To qualify for tax deduction in respect of QDAP, all of the following conditions have be fulfilled:-
- The policy holder must be the taxpayer as the sole policy holder, the taxpayer’s spouse as the sole policy holder or the taxpayer and spouse as the joint policy holders.
- The annuitant must be the taxpayer and/or the taxpayer’s spouse.
- The annuitant must be an HKID card holder.
- The qualifying annuity premiums must be paid by the taxpayer and/or the taxpayer’s spouse.
Married taxpayer (not living apart) may claim deduction for qualifying annuity premiums paid by him/her or spouse, but premiums already claimed by spouse should be excluded. An agreement on how to divide the amount of deduction must be reached before claiming for the deduction; otherwise, the claim would not be entertained.

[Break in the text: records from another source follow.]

Relaxed structures from a DFT study of I on Se's site in WSe2 (P63/mmc)

They can include metastable forms and reference structures, such as a clean host or a free molecule. Learned potentials proposed many of the starting structures, and made any amorphous part.

A periodic cell (ISe75W38, charge +1), relaxed in r2SCAN+rVV10:
114
Lattice="-11.5501 -8.5737 0 -13.2001 5.7158 0 -6.6001 0 -13.1509" pbc="T T T"
Se -16.499 -7.622 -11.534
Se -24.751 -4.764 -11.532
Se -21.454 -4.762 -11.536
Se -18.151 -4.762 -11.534
Se -14.847 -4.761 -11.536
Se -26.398 -1.906 -11.534
Se -23.101 -1.905 -11.531
Se -19.802 -1.903 -11.533
Se -16.5 -1.903 -11.533
Se -13.2 -1.905 -11.532
Se -9.903 -1.908 -11.534
Se -24.75 0.952 -11.531
Se -21.451 0.952 -11.531
Se -18.151 0.952 -11.531
Se -14.85 0.953 -11.532
Se -11.554 0.953 -11.535
Se -8.252 0.951 -11.534
Se -19.801 3.807 -11.536
Se -16.499 3.808 -11.534
W -18.151 -6.669 -9.873
W -14.846 -6.666 -9.873
W -26.401 -3.811 -9.869
W -23.102 -3.81 -9.869
W -19.806 -3.808 -9.873
W -16.496 -3.808 -9.873
W -13.2 -3.811 -9.868
W -24.75 -0.953 -9.868
W -21.451 -0.952 -9.868
W -18.151 -0.953 -9.869
W -14.85 -0.952 -9.869
W -11.551 -0.952 -9.869
W -8.251 -0.959 -9.874
W -23.101 1.904 -9.868
W -19.801 1.904 -9.868
W -16.5 1.904 -9.869
W -13.202 1.905 -9.868
W -9.906 1.907 -9.874
W -18.151 4.757 -9.873
Se -16.492 -7.626 -8.219
Se -21.452 -4.763 -8.207
Se -18.151 -4.753 -8.218
Se -14.849 -4.763 -8.206
Se -11.55 -4.763 -8.204
Se -26.4 -1.905 -8.206
Se -23.101 -1.906 -8.204
Se -19.802 -1.905 -8.206
Se -16.499 -1.905 -8.206
Se -13.2 -1.905 -8.205
Se -9.901 -1.906 -8.206
Se -8.26 0.947 -8.219
Se -21.451 0.952 -8.204
Se -18.15 0.952 -8.205
Se -14.85 0.953 -8.204
Se -11.552 0.953 -8.207
Se -19.801 3.809 -8.207
Se -16.5 3.809 -8.207
Se -13.201 3.811 -8.205
I -18.151 -6.67 -5.195
Se -14.807 -6.669 -4.949
Se -11.541 -6.671 -4.936
Se -23.102 -3.809 -4.936
Se -19.823 -3.772 -4.949
Se -16.48 -3.773 -4.949
Se -13.2 -3.811 -4.936
Se -9.909 -3.818 -4.936
Se -11.562 -0.959 -4.937
Se -8.274 -0.991 -4.949
Se -4.929 -0.991 -4.949
Se -21.455 -0.942 -4.936
Se -18.151 -0.941 -4.938
Se -14.848 -0.946 -4.935
Se -19.803 1.904 -4.936
Se -16.496 1.898 -4.935
Se -13.209 1.904 -4.935
Se -9.945 1.905 -4.949
Se -14.841 4.757 -4.937
W -13.189 -7.626 -3.272
W -21.445 -4.766 -3.28
W -14.856 -4.767 -3.279
W -11.553 -4.768 -3.269
W -8.255 -4.759 -3.269
W -18.151 -4.714 -3.295
W -23.096 -1.904 -3.269
W -19.803 -1.892 -3.273
W -16.5 -1.893 -3.272
W -13.206 -1.907 -3.27
W -9.912 -1.913 -3.272
W -6.602 -1.899 -3.28
W -11.562 0.948 -3.272
W -8.293 0.928 -3.295
W -4.908 0.927 -3.295
W -18.15 0.957 -3.27
W -14.851 0.952 -3.267
W -16.491 3.803 -3.272
W -13.198 3.807 -3.27
Se -6.601 1.905 -1.686
Se -14.85 -6.676 -1.615
Se -11.547 -6.672 -1.603
Se -23.093 -3.814 -1.61
Se -19.796 -3.806 -1.615
Se -16.507 -3.807 -1.615
Se -13.209 -3.816 -1.61
Se -9.907 -3.813 -1.603
Se -6.602 -3.802 -1.61
Se -14.852 -0.952 -1.602
Se -11.557 -0.957 -1.605
Se -21.45 -0.947 -1.604
Se -18.152 -0.946 -1.605
Se -8.258 -0.95 -1.615
Se -4.945 -0.95 -1.614
Se -16.501 1.905 -1.602
Se -13.202 1.904 -1.602
Se -9.901 1.899 -1.615
Se -14.845 4.76 -1.605

A periodic cell (ISe75W38, atomic moments summing to 0.8 μB), relaxed in r2SCAN+rVV10:
114
Lattice="-11.5501 -8.5737 0 -13.2001 5.7158 0 -6.6001 0 -13.1509" pbc="T T T"
Se -16.498 -7.622 -11.53
Se -24.75 -4.764 -11.527
Se -21.453 -4.762 -11.531
Se -18.149 -4.761 -11.529
Se -14.847 -4.761 -11.531
Se -26.397 -1.905 -11.527
Se -23.1 -1.904 -11.526
Se -19.801 -1.902 -11.528
Se -16.499 -1.903 -11.527
Se -13.199 -1.905 -11.526
Se -9.902 -1.908 -11.528
Se -24.749 0.953 -11.526
Se -21.45 0.952 -11.526
Se -18.15 0.952 -11.526
Se -14.848 0.953 -11.527
Se -11.554 0.953 -11.53
Se -8.251 0.952 -11.532
Se -19.8 3.807 -11.531
Se -16.497 3.808 -11.528
W -18.151 -6.669 -9.868
W -14.846 -6.665 -9.867
W -26.4 -3.812 -9.863
W -23.101 -3.811 -9.863
W -19.805 -3.808 -9.868
W -16.495 -3.809 -9.867
W -13.199 -3.811 -9.862
W -24.749 -0.952 -9.862
W -21.45 -0.952 -9.861
W -18.15 -0.953 -9.862
W -14.849 -0.952 -9.862
W -11.55 -0.952 -9.863
W -8.251 -0.957 -9.869
W -23.1 1.904 -9.862
W -19.8 1.904 -9.862
W -16.499 1.903 -9.863
W -13.2 1.906 -9.862
W -9.904 1.906 -9.869
W -18.149 4.758 -9.869
Se -16.492 -7.626 -8.213
Se -21.45 -4.764 -8.201
Se -18.15 -4.755 -8.212
Se -14.849 -4.763 -8.199
Se -11.549 -4.763 -8.197
Se -26.399 -1.905 -8.2
Se -23.1 -1.906 -8.198
Se -19.801 -1.906 -8.199
Se -16.499 -1.905 -8.2
Se -13.199 -1.904 -8.198
Se -9.9 -1.905 -8.2
Se -8.258 0.948 -8.213
Se -21.45 0.953 -8.197
Se -18.149 0.952 -8.198
Se -14.849 0.953 -8.197
Se -11.55 0.953 -8.199
Se -19.8 3.811 -8.201
Se -16.5 3.809 -8.2
Se -13.2 3.811 -8.198
I -18.142 -6.659 -5.215
Se -14.811 -6.666 -4.942
Se -11.544 -6.669 -4.924
Se -23.099 -3.81 -4.921
Se -19.82 -3.772 -4.936
Se -16.478 -3.774 -4.942
Se -13.201 -3.81 -4.923
Se -9.908 -3.813 -4.924
Se -11.56 -0.956 -4.924
Se -8.275 -0.978 -4.937
Se -4.928 -0.983 -4.936
Se -21.455 -0.941 -4.927
Se -18.152 -0.94 -4.927
Se -14.848 -0.944 -4.924
Se -19.804 1.911 -4.921
Se -16.497 1.901 -4.924
Se -13.206 1.905 -4.922
Se -9.937 1.904 -4.939
Se -14.842 4.76 -4.925
W -13.194 -7.62 -3.26
W -21.44 -4.771 -3.267
W -14.86 -4.768 -3.268
W -11.553 -4.766 -3.258
W -8.256 -4.759 -3.258
W -18.144 -4.704 -3.282
W -23.096 -1.901 -3.258
W -19.805 -1.89 -3.261
W -16.499 -1.895 -3.261
W -13.205 -1.904 -3.258
W -9.908 -1.909 -3.258
W -6.604 -1.887 -3.267
W -8.306 0.927 -3.269
W -4.899 0.933 -3.281
W -18.149 0.958 -3.259
W -14.851 0.955 -3.255
W -11.557 0.952 -3.258
W -16.494 3.806 -3.259
W -13.198 3.81 -3.258
Se -6.602 1.908 -1.677
Se -14.851 -6.672 -1.597
Se -11.548 -6.67 -1.592
Se -23.091 -3.813 -1.601
Se -19.795 -3.804 -1.603
Se -16.506 -3.805 -1.598
Se -13.209 -3.815 -1.599
Se -9.906 -3.811 -1.592
Se -6.602 -3.796 -1.602
Se -14.852 -0.95 -1.591
Se -11.557 -0.955 -1.591
Se -8.26 -0.95 -1.593
Se -21.451 -0.946 -1.591
Se -18.152 -0.946 -1.594
Se -4.944 -0.947 -1.6
Se -16.501 1.907 -1.59
Se -13.202 1.906 -1.591
Se -9.905 1.902 -1.592
Se -14.846 4.763 -1.593
Relaxed surfaces of GePt4Ag (P-1)

Miller indices refer to the conventional cell with roughly a = 5.6 Å, b = 5.5 Å, c = 28.1 Å, alpha = 90.4°, beta = 89.3°, gamma = 120.4°. A slab's termination, or an adsorbate's site, needn't be the most stable one. Unless it was free, the lattice is the bulk crystal's, which may come from another functional.

A (001) slab (8 Ag, 8 Ge and 32 Pt atoms), relaxed in RPBE:
48
Lattice="5.6136 0 0 -2.7839 4.8989 0 0 0 40.4169" pbc="T T F"
Ag 0.016 1.646 7.221
Ag -1.38 4.087 7.196
Ag 1.42 4.088 7.227
Ag 2.816 1.641 7.253
Pt -0.001 0.02 9.647
Pt -1.368 2.462 9.674
Pt 1.402 2.49 9.708
Pt -0.007 4.887 9.655
Ge 2.904 1.639 11.777
Pt 1.329 4.348 12.049
Pt -1.44 3.806 12.146
Pt 0.413 1.551 12.203
Pt 2.443 2.994 14.243
Ge -0.045 3.071 14.227
Pt 4.353 0.82 14.461
Pt 1.554 0.348 14.613
Pt -1.375 2.789 16.484
Ge 0.113 0.056 16.711
Pt 1.43 2.302 16.79
Pt 3.233 0.061 16.93
Pt -0.41 1.489 18.867
Ge 2.712 1.554 18.97
Pt -1.396 4.154 18.992
Pt 1.416 3.712 19.307
Pt 1.384 1.204 21.11
Pt 4.197 0.763 21.425
Ge 0.089 3.363 21.446
Pt 3.21 3.427 21.55
Pt -0.432 4.855 23.487
Pt 1.37 2.614 23.627
Ge 2.687 4.86 23.706
Pt 4.175 2.127 23.933
Pt 1.247 4.569 25.804
Pt -1.553 4.096 25.956
Ge 2.846 1.845 26.19
Pt 0.357 1.922 26.174
Pt 2.387 3.365 28.213
Pt 4.241 1.11 28.271
Pt 1.472 0.568 28.368
Ge -0.103 3.277 28.64
Pt 1.398 2.426 30.709
Pt 4.169 2.454 30.743
Pt 2.808 0.029 30.762
Pt 2.801 4.896 30.77
Ag 1.38 0.829 33.19
Ag 4.18 0.829 33.221
Ag -0.015 3.275 33.163
Ag 2.785 3.27 33.196

A (001) slab with O added as an adsorbate (8 Ag, 8 Ge, 1 O and 32 Pt atoms), relaxed in RPBE with the first 40 atoms held:
49
Lattice="5.6136 0 0 -2.7839 4.8989 0 0 0 40.4169" pbc="T T F"
Ag -1.38 4.087 5.946
Ag 0.016 1.646 5.971
Ag 2.816 1.641 6.003
Ag 1.42 4.088 5.977
Pt -0.001 0.02 8.397
Pt -1.368 2.462 8.424
Pt -0.007 4.887 8.405
Pt 1.402 2.49 8.458
Ge 2.904 1.639 10.527
Pt 1.329 4.348 10.799
Pt -1.44 3.806 10.896
Pt 0.413 1.551 10.953
Pt 2.443 2.994 12.993
Ge -0.045 3.071 12.977
Pt 4.353 0.82 13.211
Pt 1.554 0.348 13.363
Pt -1.375 2.789 15.234
Ge 0.113 0.056 15.461
Pt 1.43 2.302 15.54
Pt 3.233 0.061 15.68
Pt -0.41 1.489 17.617
Ge 2.712 1.554 17.72
Pt -1.396 4.154 17.742
Pt 1.416 3.712 18.057
Pt 1.384 1.204 19.86
Pt 4.197 0.763 20.175
Ge 0.089 3.363 20.196
Pt 3.21 3.427 20.3
Pt -0.432 4.855 22.237
Pt 1.37 2.614 22.377
Ge 2.687 4.86 22.456
Pt 4.175 2.127 22.683
Pt 1.247 4.569 24.554
Pt -1.553 4.096 24.706
Ge 2.846 1.845 24.94
Pt 0.357 1.922 24.924
Pt 4.241 1.11 27.021
Pt 2.387 3.365 26.963
Pt 1.472 0.568 27.118
Ge -0.103 3.277 27.39
Pt 1.454 2.416 29.43
Pt 2.89 0.031 29.47
Pt -1.39 2.46 29.479
Pt -2.741 4.893 29.622
Ag 0.051 3.262 31.814
Ag 1.419 0.804 31.974
Ag 4.267 0.797 32.014
Ag 2.853 3.294 31.995
O 2.826 1.642 33.363

A (001) slab with O added as an adsorbate (8 Ag, 8 Ge, 1 O and 32 Pt atoms), relaxed in RPBE with the first 40 atoms held:
49
Lattice="5.6136 0 0 -2.7839 4.8989 0 0 0 40.4169" pbc="T T F"
Ag -1.38 4.087 5.946
Ag 0.016 1.646 5.971
Ag 2.816 1.641 6.003
Ag 1.42 4.088 5.977
Pt -0.001 0.02 8.397
Pt -1.368 2.462 8.424
Pt -0.007 4.887 8.405
Pt 1.402 2.49 8.458
Ge 2.904 1.639 10.527
Pt 1.329 4.348 10.799
Pt -1.44 3.806 10.896
Pt 0.413 1.551 10.953
Pt 2.443 2.994 12.993
Ge -0.045 3.071 12.977
Pt 4.353 0.82 13.211
Pt 1.554 0.348 13.363
Pt -1.375 2.789 15.234
Ge 0.113 0.056 15.461
Pt 1.43 2.302 15.54
Pt 3.233 0.061 15.68
Pt -0.41 1.489 17.617
Ge 2.712 1.554 17.72
Pt -1.396 4.154 17.742
Pt 1.416 3.712 18.057
Pt 1.384 1.204 19.86
Pt 4.197 0.763 20.175
Ge 0.089 3.363 20.196
Pt 3.21 3.427 20.3
Pt -0.432 4.855 22.237
Pt 1.37 2.614 22.377
Ge 2.687 4.86 22.456
Pt 4.175 2.127 22.683
Pt 1.247 4.569 24.554
Pt -1.553 4.096 24.706
Ge 2.846 1.845 24.94
Pt 0.357 1.922 24.924
Pt 4.241 1.11 27.021
Pt 2.387 3.365 26.963
Pt 1.472 0.568 27.118
Ge -0.103 3.277 27.39
Pt 2.766 0.01 29.536
Pt 1.348 2.425 29.464
Pt 4.124 2.461 29.458
Pt 2.737 4.886 29.518
Ag 1.281 0.849 31.908
Ag 4.092 0.807 31.986
Ag -0.113 3.295 31.95
Ag 2.669 3.31 31.992
O 4.063 2.436 33.373

A (001) slab with O2H added as an adsorbate (8 Ag, 8 Ge, 1 H, 2 O and 32 Pt atoms), relaxed in RPBE with the first 40 atoms held:
51
Lattice="5.6136 0 0 -2.7839 4.8989 0 0 0 40.4169" pbc="T T F"
Ag -1.38 4.087 5.946
Ag 0.016 1.646 5.971
Ag 2.816 1.641 6.003
Ag 1.42 4.088 5.977
Pt -0.001 0.02 8.397
Pt -1.368 2.462 8.424
Pt -0.007 4.887 8.405
Pt 1.402 2.49 8.458
Ge 2.904 1.639 10.527
Pt 1.329 4.348 10.799
Pt -1.44 3.806 10.896
Pt 0.413 1.551 10.953
Pt 2.443 2.994 12.993
Ge -0.045 3.071 12.977
Pt 4.353 0.82 13.211
Pt 1.554 0.348 13.363
Pt -1.375 2.789 15.234
Ge 0.113 0.056 15.461
Pt 1.43 2.302 15.54
Pt 3.233 0.061 15.68
Pt -0.41 1.489 17.617
Ge 2.712 1.554 17.72
Pt -1.396 4.154 17.742
Pt 1.416 3.712 18.057
Pt 1.384 1.204 19.86
Pt 4.197 0.763 20.175
Ge 0.089 3.363 20.196
Pt 3.21 3.427 20.3
Pt -0.432 4.855 22.237
Pt 1.37 2.614 22.377
Ge 2.687 4.86 22.456
Pt 4.175 2.127 22.683
Pt 1.247 4.569 24.554
Pt -1.553 4.096 24.706
Ge 2.846 1.845 24.94
Pt 0.357 1.922 24.924
Pt 4.241 1.11 27.021
Pt 2.387 3.365 26.963
Pt 1.472 0.568 27.118
Ge -0.103 3.277 27.39
Pt 1.323 2.416 29.446
Pt 4.104 2.446 29.484
Pt 2.723 4.894 29.498
Pt 2.732 0.044 29.575
Ag -0.105 3.232 31.904
Ag 2.7 3.199 31.852
Ag 1.299 0.762 32.007
Ag 4.093 0.755 32.038
O -0.094 0.921 33.904
O 0.001 2.354 34.313
H -0.82 2.447 34.836

A (001) slab with O2H added as an adsorbate (8 Ag, 8 Ge, 1 H, 2 O and 32 Pt atoms), relaxed in RPBE with the first 40 atoms held:
51
Lattice="5.6136 0 0 -2.7839 4.8989 0 0 0 40.4169" pbc="T T F"
Ag -1.38 4.087 5.946
Ag 0.016 1.646 5.971
Ag 2.816 1.641 6.003
Ag 1.42 4.088 5.977
Pt -0.001 0.02 8.397
Pt -1.368 2.462 8.424
Pt -0.007 4.887 8.405
Pt 1.402 2.49 8.458
Ge 2.904 1.639 10.527
Pt 1.329 4.348 10.799
Pt -1.44 3.806 10.896
Pt 0.413 1.551 10.953
Pt 2.443 2.994 12.993
Ge -0.045 3.071 12.977
Pt 4.353 0.82 13.211
Pt 1.554 0.348 13.363
Pt -1.375 2.789 15.234
Ge 0.113 0.056 15.461
Pt 1.43 2.302 15.54
Pt 3.233 0.061 15.68
Pt -0.41 1.489 17.617
Ge 2.712 1.554 17.72
Pt -1.396 4.154 17.742
Pt 1.416 3.712 18.057
Pt 1.384 1.204 19.86
Pt 4.197 0.763 20.175
Ge 0.089 3.363 20.196
Pt 3.21 3.427 20.3
Pt -0.432 4.855 22.237
Pt 1.37 2.614 22.377
Ge 2.687 4.86 22.456
Pt 4.175 2.127 22.683
Pt 1.247 4.569 24.554
Pt -1.553 4.096 24.706
Ge 2.846 1.845 24.94
Pt 0.357 1.922 24.924
Pt 4.241 1.11 27.021
Pt 2.387 3.365 26.963
Pt 1.472 0.568 27.118
Ge -0.103 3.277 27.39
Pt 2.85 0.021 29.505
Pt 1.432 2.431 29.456
Pt 4.189 2.43 29.545
Pt 2.824 4.877 29.51
Ag 1.464 0.852 31.851
Ag 0.047 3.274 31.906
Ag 4.258 0.849 32.042
Ag 2.88 3.287 32.017
O 2.051 4.433 33.912
O 0.761 3.795 34.308
H 1.091 3.035 34.828

Relaxed structures: HfTiN

Films of HfTiN with (11-20) faces were cut to different thicknesses. Each has the bulk's composition, and bare surfaces. The in-plane lattice was held at the bulk's, and all atoms relaxed.

The (11-20) surface of HfTiN (P3m1), 6.2 Å film, relaxed in r2SCAN:
12
Lattice="4.9647 0 0 0 5.4122 0 0 0 17.6552" pbc="T T F"
Hf 0.133 2.832 6.474
Ti 2.352 0.731 6.619
N 1.326 4.505 6.653
Hf 4.898 0.039 8.039
N 1.267 1.826 7.999
Ti 2.455 3.596 8.08
Ti 2.455 0.89 9.576
Hf 4.898 2.745 9.616
N 1.267 4.532 9.656
N 1.326 1.799 11.003
Ti 2.352 3.437 11.036
Hf 0.133 0.126 11.181

The (11-20) surface of HfTiN (P3m1), 6.2 Å film, relaxed in PBEsol:
12
Lattice="4.9331 0 0 0 5.3754 0 0 0 17.6552" pbc="T T F"
Hf 0.13 2.801 6.495
Ti 2.332 0.735 6.638
N 1.321 4.475 6.638
N 1.267 1.817 8.019
Hf 4.882 0.034 8.052
Ti 2.418 3.577 8.095
Ti 2.418 0.889 9.56
Hf 4.882 2.722 9.603
N 1.267 4.504 9.636
N 1.321 1.787 11.017
Ti 2.332 3.423 11.017
Hf 0.13 0.113 11.16

The (11-20) surface of HfTiN (P3m1), 9.3 Å film, relaxed in r2SCAN:
18
Lattice="4.9647 0 0 0 5.4122 0 0 0 20.7587" pbc="T T F"
Hf 0.176 2.821 6.451
Ti 2.364 0.735 6.626
N 1.358 4.495 6.649
Hf 4.891 0.039 8.014
N 1.282 1.831 7.999
Ti 2.472 3.608 8.111
Ti 2.383 0.902 9.611
Hf 4.936 2.701 9.598
N 1.265 4.517 9.595
Ti 2.383 3.608 11.148
N 1.265 1.811 11.164
Hf 4.936 5.407 11.16
Ti 2.472 0.902 12.648
Hf 4.891 2.745 12.745
N 1.282 4.537 12.759
N 1.358 1.789 14.109
Ti 2.364 3.441 14.132
Hf 0.176 0.115 14.307

The (11-20) surface of HfTiN (P3m1), 9.3 Å film, relaxed in PBEsol:
18
Lattice="4.9331 0 0 0 5.3754 0 0 0 20.7587" pbc="T T F"
Hf 0.172 2.791 6.481
Ti 2.35 0.74 6.661
N 1.35 4.466 6.651
Hf 4.872 0.034 8.025
N 1.283 1.819 8.025
Ti 2.445 3.587 8.115
Ti 2.35 0.893 9.603
Hf 4.911 2.685 9.591
N 1.258 4.486 9.6
N 1.258 1.799 11.158
Ti 2.35 3.581 11.156
Hf 4.911 5.373 11.168
Ti 2.445 0.899 12.643
Hf 4.872 2.722 12.734
N 1.283 4.507 12.734
N 1.35 1.778 14.107
Ti 2.35 3.428 14.098
Hf 0.172 0.104 14.277

The (11-20) surface of HfTiN (P3m1), 12.4 Å film, relaxed in r2SCAN:
24
Lattice="4.9647 0 0 0 5.4122 0 0 0 23.8622" pbc="T T F"
Hf 0.2 2.825 6.443
Ti 2.384 0.74 6.626
N 1.383 4.496 6.649
Hf 4.906 0.046 8
N 1.303 1.833 7.996
Ti 2.492 3.615 8.113
Ti 2.386 0.895 9.626
Hf 4.959 2.705 9.578
N 1.276 4.515 9.6
Hf 4.892 5.399 11.14
N 1.252 1.804 11.163
Ti 2.392 3.602 11.172
Ti 2.392 0.896 12.69
Hf 4.892 2.693 12.722
N 1.252 4.51 12.699
Ti 2.386 3.601 14.236
N 1.276 1.809 14.262
Hf 4.959 5.411 14.284
Ti 2.492 0.909 15.749
Hf 4.906 2.752 15.862
N 1.303 4.539 15.866
N 1.383 1.789 17.213
Ti 2.384 3.446 17.236
Hf 0.2 0.119 17.419

The (11-20) surface of HfTiN (P3m1), 12.4 Å film, relaxed in PBEsol:
24
Lattice="4.9331 0 0 0 5.3754 0 0 0 23.8622" pbc="T T F"
Hf 0.2 2.796 6.483
Ti 2.376 0.747 6.672
N 1.381 4.468 6.663
Hf 4.891 0.042 8.024
N 1.308 1.82 8.033
Ti 2.469 3.592 8.132
Ti 2.355 0.886 9.637
Hf 4.932 2.687 9.583
N 1.268 4.484 9.615
Hf 4.857 5.361 11.149
N 1.24 1.791 11.168
Ti 2.357 3.579 11.182
Ti 2.357 0.891 12.68
Hf 4.857 2.673 12.713
N 1.24 4.479 12.694
N 1.268 1.797 14.247
Ti 2.355 3.573 14.226
Hf 4.932 0 14.279
Ti 2.469 0.904 15.73
Hf 4.891 2.729 15.838
N 1.308 4.508 15.829
N 1.381 1.78 17.199
Ti 2.376 3.434 17.19
Hf 0.2 0.109 17.38

The (11-20) surface of HfTiN (P3m1), 15.5 Å film, relaxed in r2SCAN:
30
Lattice="4.9647 0 0 0 5.4122 0 0 0 26.9656" pbc="T T F"
Hf 0.216 2.825 6.433
Ti 2.399 0.746 6.619
N 1.397 4.499 6.639
Hf 4.921 0.047 7.987
N 1.319 1.835 7.987
Ti 2.505 3.623 8.104
Ti 2.395 0.9 9.62
Hf 0.012 2.706 9.565
N 1.288 4.517 9.594
Hf 4.903 5.401 11.126
N 1.262 1.802 11.154
Ti 2.403 3.606 11.172
Ti 2.38 0.89 12.708
Hf 4.905 2.692 12.7
N 1.252 4.504 12.701
N 1.252 1.798 14.265
Ti 2.38 3.596 14.258
Hf 4.905 5.398 14.265
Ti 2.403 0.9 15.794
Hf 4.903 2.695 15.84
N 1.262 4.508 15.811
Ti 2.395 3.606 17.346
Hf 0.012 0 17.401
N 1.288 1.811 17.372
Ti 2.505 0.917 18.862
Hf 4.921 2.753 18.979
N 1.319 4.541 18.978
N 1.397 1.793 20.326
Ti 2.399 3.452 20.347
Hf 0.216 0.119 20.532

The (11-20) surface of HfTiN (P3m1), 15.5 Å film, relaxed in PBEsol:
30
Lattice="4.9331 0 0 0 5.3754 0 0 0 26.9656" pbc="T T F"
Hf 0.224 2.799 6.482
Ti 2.397 0.752 6.674
N 1.403 4.472 6.665
Hf 4.91 0.046 8.02
N 1.33 1.824 8.033
Ti 2.489 3.601 8.136
Ti 2.369 0.893 9.643
Hf 0.02 2.69 9.579
N 1.285 4.488 9.619
Hf 4.868 5.363 11.142
N 1.25 1.787 11.171
Ti 2.367 3.58 11.194
Ti 2.339 0.882 12.715
Hf 4.86 2.669 12.702
N 1.232 4.472 12.706
N 1.232 1.784 14.26
Ti 2.339 3.569 14.25
Hf 4.86 5.357 14.263
Ti 2.367 0.892 15.771
Hf 4.868 2.675 15.824
N 1.25 4.475 15.795
N 1.285 1.8 17.346
Ti 2.369 3.581 17.323
Hf 0.02 0.002 17.386
Ti 2.489 0.913 18.83
Hf 4.91 2.733 18.946
N 1.33 4.512 18.933
N 1.403 1.784 20.3
Ti 2.397 3.44 20.291
Hf 0.224 0.112 20.484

Tax deductible voluntary contributions (“TVC”)
TVC means “tax deductible voluntary contributions” as defined under the Mandatory Provident Fund Schemes Ordinance (MPFSO) that are paid into a TVC account. Taxpayer can set up a TVC account of his/her own choice directly with a TVC provider without going through his/her employer, and make contribution at any time at any amount. Taxpayer needs not be n employee or a self-employed person when the contribution are made to a TVC account. TVC is subject to same preservation requirements as mandatory MPF contributions, that is, withdrawal is allowed only upon retirement or specified grounds.
To qualify for tax deduction in respect of TVC, all of the following conditions have be fulfilled:-
- The MPF voluntary contributions must be paid into a TVC account defined under the Mandatory Provident Fund Schemes Ordinance
- Taxpayer must be the TVC account holder.
Unlike QDAP, TVC deduction claim cannot be transferred to the taxpayer’s spouse. Taxpayer can only claim deduction for his/her own contributions (up to a cap) made into a TVC account of which his/her are the account holder.
Maximum allowable deduction
The maximum total deduction for the year of assessment 2019/20 onwards is HK$60,000 per year of assessment. It is an aggregate limit for QDAP and TVC, and there is no limit to the number of QDAP and/or TVC accounts a taxpayer may be allowed. Where the taxpayer owns both a QDAP and TVC, tax deductions for TVC shall first be allowed.
Lodging a claim
Taxpayer may claim the deduction for qualifying annuity premiums and TVC paid during the individual tax return filing from the year of assessment 2019/20 onwards. Taxpayer is not required to attach documents to support the deduction claim during the tax return filing; however, supporting documentation should be retained for 6 years after the expiration of the relevant year of assessment for submission to the IRD when requested.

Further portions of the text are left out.